If there was ever a porch that begged for views, it’s this one. “When people are here, I want them to soak in the beauty all around them,” Sara says. “The setting is amazing, and the landscape plays off that. I get asked a lot, “Why the yellow door?” Simply put, I wanted a bright, cheery, colorful, and inviting exterior. This yellow door exudes joy and positivity and anyone who sees it, just has to smile.”

The landscape, too, is welcoming with ‘Dwarf Burford’ hollies and trailing vinca along the front porch, complimented by crape myrtles, dwarf gardenias, and liriope on the ends. A pale blue on the beaded-board porch ceiling stems from Southern folklore that the hue repels everything from ghosts to insects. Sara brings dinner guests out on the porch here to relax with dessert and coffee.

Fine-Tune the Details

“Lighting gives the home a little bit of edge,” Sara says. “I just took a few more risks—doing things differently than one might have and it really set the tone for the rest of the house.” Sara considers the windmill-inspired ceiling fan a worthwhile splurge as the statement piece for the master bedroom, a tranquil retreat thanks to her use of minimal color and warm wood tones against a white backdrop.
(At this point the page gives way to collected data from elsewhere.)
O -1.535 -2.643 -1.028
O -6.647 -8.27 -0.838
Li -2.404 -12.395 -0.069
Si -4.788 -11.05 -0.056
Si -4.789 -5.49 -0.057
Li -2.404 -4.144 -0.069
Si -0.025 -13.726 -0.048
Si -0.018 -10.994 -0.046
Si -2.406 -9.646 -0.029
Li -4.837 -8.27 0.02
Li -0.014 -8.27 0.003
Si -2.405 -6.893 -0.029
Si -0.019 -5.546 -0.047
Si -0.025 -2.813 -0.049
Si -7.216 -9.724 0.064
Si -7.216 -6.817 0.064
O -0.666 -12.359 0.887
O -3.263 -10.903 0.891
O -5.615 -9.873 0.895
O -0.916 -9.785 0.929
O -3.031 -8.269 0.927
O -0.915 -6.755 0.93
O -5.614 -6.667 0.895
O -3.263 -5.636 0.89
O -0.666 -4.18 0.886
Cu -0.825 -12.46 2.743
Cu -0.823 -4.08 2.743
Cu -0.82 -9.715 2.795
Cu -3.213 -8.27 2.779
Cu -0.819 -6.824 2.795
Li -1.663 -8.27 5.455

Si in place of one O atom (Cu24Li8O47Si17, charge +3, atomic moments summing to 0.7 μB), loosely relaxed in r2SCAN:
96
Lattice="-7.9489 0 -5.6297 1.6059 -8.2693 -5.6229 -1.6059 -8.2693 5.6229" pbc="T T T"
Cu -7.129 -12.395 -8.417
Cu -4.76 -8.248 -8.442
Cu -7.15 -6.817 -8.418
Cu -7.136 -4.116 -8.415
O -7.33 -12.408 -6.566
O -4.679 -10.887 -6.58
O -7.074 -9.796 -6.574
O -4.945 -8.258 -6.59
O -7.074 -6.716 -6.571
O -4.677 -5.638 -6.589
O -7.33 -4.105 -6.563
O -2.291 -9.768 -6.52
O -0.171 -8.248 -6.5
O -2.296 -6.721 -6.474
Li -5.568 -12.397 -5.58
Si -7.94 -11.018 -5.616
Si -3.177 -10.991 -5.621
Si -5.57 -9.639 -5.639
Si -0.787 -9.629 -5.576
Li 1.538 -8.266 -5.563
Li -3.179 -8.246 -5.569
Si -5.569 -6.873 -5.636
Si -0.801 -6.867 -5.56
Si -7.929 -5.487 -5.609
Si -3.176 -5.49 -5.609
Li -5.567 -4.125 -5.619
O -6.411 -13.97 -4.688
O -3.777 -12.46 -4.688
O -6.455 -10.858 -4.661
O -1.68 -10.886 -4.651
O -4.07 -9.807 -4.681
O -6.182 -8.259 -4.704
O -4.078 -6.696 -4.68
O -3.797 -4.061 -4.692
O -6.414 -2.563 -4.672
O 0.721 -9.801 -4.636
O -1.398 -8.256 -4.599
O 0.72 -6.705 -4.637
O -6.454 -5.657 -4.646
O -1.676 -5.606 -4.62
Cu -3.893 -9.818 -2.866
Cu -6.584 -8.268 -2.922
Cu -3.876 -6.691 -2.876
Cu -3.969 -4.05 -2.851
Cu -6.332 -13.857 -2.825
Cu -1.637 -13.819 -2.79
Cu -3.972 -12.481 -2.833
Cu -6.366 -10.96 -2.808
Cu -1.556 -11.014 -2.807
Cu 0.797 -9.692 -2.79
Cu -1.592 -8.26 -2.765
Cu -6.349 -5.585 -2.77
Cu -1.551 -5.483 -2.788
Cu -6.359 -2.694 -2.813
Cu -1.594 -2.7 -2.804
Cu -4.071 -15.209 -2.683
Cu -4.027 -1.417 -2.734
Li -4.812 -8.238 -1.263
O -6.655 -8.262 -1.05
O -4.155 -12.406 -0.979
O -1.492 -10.888 -0.952
O -8.707 -9.782 -0.96
O -3.868 -9.815 -1.006
O -8.757 -6.725 -0.994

Don’t Be Afraid to Break with Trends

“I wanted to do something other than a typical island,” says Sara, who took inspiration from the cottage’s light hardwood floors when she settled on the revamped kitchen’s slightly more contemporary island. Shreveport Salvage built and stained the top a honey-blond hue that complements the floors. Light walls, casement windows, and a flat ceiling strike just the right balance and keep the space bright.

A spot to grow plants in the winter and enjoy the backyard in the summer, the new greenhouse is composed of the cottage’s original windows and is home to a wicker settee Sara found on the roadside. The master bath is a testament to the union of beauty and practicality: waterproof laminate planks provide the look of wood; the ladder towel rack was another roadside find; and the vintage-look chandelier is an Amazon purchase.

Embrace That Old-Home Soul

A deft mix of accessories and vintage furniture placed throughout lends the home an immediate sense of both history and personality. A pair of folding wood seats along one wall of the library was salvaged from a Michigan theater. Sara cleverly surrounded an oversize quote artwork with open books. “I used a lot of textural pieces to give the layered, lived-in feel—as well as to give the room some dimension.”

Lean Into the Lifestyle

The kitchen remodel entailed a new farmhouse sink with an old look, white cabinets topped with quartz countertops, and a trio of windows to usher in daylight and cooling breezes. In the upper-level bath, an antique vanity Sara found in a junk shop proved to be a perfect fit under the eaves and atop blue-and-white cement floor tiles that bring a punch of pretty pattern and color to the space. 

Add a Touch of Whimsy

Throughout the house, Sara’s passion for combining family pieces with thrift store finds creates an air of welcoming, collected charm. Sara’s mother found the bench, knowing it would fit perfectly beneath this window beside the kitchen, and a friend made the pillows. Faux herbs wrapped in brown paper tied with twine bring simplicity and everlasting color to the kitchen windowsill.

“I love shopping garage sales the most because of the bargains,” she says. “But I’m very intentional. It’s not a huge investment and gives so much character. I feel like these spaces should be memorable. I want to keep my life—and surroundings—simple.”